*Exercise description:* Set down exactly the lines below, starting at the one that contains "tetragonal AmOCl; P4/nmm;" and ending at the one that contains "Pt4NiAg; P4/mmm; spins", with both of those lines included and nothing else.

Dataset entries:
----------

crystal; space group; system; measured; theory; remark; result
Y6ScInN8; P2/m; +1.6% uniaxial strain along [100], other dimensions held; -; evGW0@r²SCAN; -; calculated energy band gap 1.10 eV
M'-LuTaO4; P2/c; -; volume 11.92 Å³/atom (diffraction); GGA-PBEsol; -; mean atomic volume 11.8 Å³ per atom
rhombohedral FeV₃TiZr; R3m; -; -; HSE; -; formation energy 0.08 eV per atom
orthorhombic MnCdOS; Pmmn; AFM ↑↓↑↓; -; OFR2; doubtful; relative total energy (ferromagnetic start = 0) -62.57 meV per Mn atom
orthorhombic ordered Cs₂AuAs₀.₅P₀.₅; Amm2; -2.4% axial strain along [100] at fixed cross-section; -; TASK; -; average electron effective mass 0.41 m₀
trigonal NbZr₂S₃Te₃; P3m1; -; -; optB88-vdW; -; electronic density of states near the Fermi level (within about 0.2 eV) 0.559 states/eV per atom
rhombohedral Al₃Co₂Fe₃; R3m; -; -; GGA-PBEsol; -; net spin moment 0.42 Bohr magnetons per atom
AlFe₂B₂ MAB phase; -; +3.6% axial strain along [100] at fixed cross-section; AlFe2B2 (Cmmm): ordered moment 1.3 μB (for Fe, at 8 K, by neutron diffraction, on a powder); r²SCAN; -; "electronic density of states near the Fermi level (within about 0.2 eV) 0.150 states/eV per atom; spin polarisation in the vicinity of the Fermi level 58.47 %; largest local spin magnetic moment μ_spin 1.621 μ_B; uniaxial stress (tension positive) 15.23 GPa"
C4H5N3O5; P-1; -; volume 9.84 Å³/atom (170 K, diffraction); r²SCAN+D4; -; mean atomic volume 9.4 Å³ per atom
tetragonal AmOCl; P4/nmm; +1.5% uniaxial strain parallel to [110]; -; AM05+U; -; net spin moment 2.00 Bohr magnetons per atom
Ti2Mo5; R-3m; -; -; EAM (force field); -; "C44 88.71 GPa; Poisson's ratio ν_H in the Hill approximation 0.291; v_L (polycrystal) 6.192 km/s; transverse elastic wave velocity in the polycrystal 3.360 km/s; θ_D from elastic constants 441.6 K"
Pt4NiAg; P4/mmm; spins alternating (100) planes; -; BEEF-vdW; -; "electronic density of states near the Fermi level (within about 0.4 eV) 1.205 states/eV per atom; largest local spin magnetic moment μ_spin 0.611 μ_B"
orthorhombic ordered AlP₀.₂₅As₀.₇₅; Amm2; -; -; GGA-PBEsol; -; hole conductivity effective mass (directional harmonic mean) 0.255 m₀
triclinic GaKBr₆; P1; -; -; evGW0@r²SCAN; -; calculated minimum vertical band gap 5.527 eV
tetragonal SnSbO₄; I4̄m2; cell parameters taken from SnBiO₄; -; r²SCAN; -; electronic density of states near the Fermi level (within about 0.2 eV) 0.204 states/eV per atom
tetragonal ordered W₀.₅Mo₀.₅Ge₀.₅Si₁.₅; P4mm; +1.5% biaxial strain parallel to (001); -; PET-MAD-S 1.6 (machine-learned potential); -; "E(ε) − E(0) 7.987 meV per atom; average in-plane stress (tensile positive) 6.148 GPa"
orthorhombic PbCu₂S₂Te; Imm2; -; -; PBEsol+DMFT; -; "largest long-lived d-shell local moment in the paramagnetic state 0.020 μ_B; maximum equal-time d-shell moment 0.438 μ_B; mass enhancement m*/m 1.009"
tetragonal Ag₅Sc₂; I4/mmm; -; -; MACE-MPA-0 (machine-learned potential); -; lowest ω_opt(Γ) (< 0 if imaginary) 65.75 cm⁻¹
tetragonal Al₂CuCo; I4/mmm; -; -; PBEsol+DMFT; -; calculated energy band gap 0.00 eV
Ge6SSe4Te; Cm; at 4.5 GPa; -; HSE; -; "maximum distance from S to its first-shell neighbors 3.000 Å; ΔV/V_0 -9.470 %"
tetragonal C₈H₃₂N₄O₁₆P₄; I4̄; at a pressure of 2 GPa; -; r²SCAN; -; calculated energy band gap 6.34 eV
monoclinic C₆Cl₄O₂; P2₁/c; +1.5% biaxial strain parallel to (001); -; SCAN0; -; calculated energy band gap 3.46 eV
trigonal Zn₂BePbTe₄; P3m1; -; -; HLE17; -; hole conductivity effective mass (directional harmonic mean) 0.431 m₀
tetragonal CdGeBi₂; I4̄2d; -; -; HSE; doubtful: it includes the strain energy of another functional's geometry; formation energy 0.13 eV per atom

----------

*Written response:*
tetragonal AmOCl; P4/nmm; +1.5% uniaxial strain parallel to [110]; -; AM05+U; -; net spin moment 2.00 Bohr magnetons per atom
Ti2Mo5; R-3m; -; -; EAM (force field); -; "C44 88.71 GPa; Poisson's ratio ν_H in the Hill approximation 0.291; v_L (polycrystal) 6.192 km/s; transverse elastic wave velocity in the polycrystal 3.360 km/s; θ_D from elastic constants 441.6 K"
Pt4NiAg; P4/mmm; spins alternating (100) planes; -; BEEF-vdW; -; "electronic density of states near the Fermi level (within about 0.4 eV) 1.205 states/eV per atom; largest local spin magnetic moment μ_spin 0.611 μ_B"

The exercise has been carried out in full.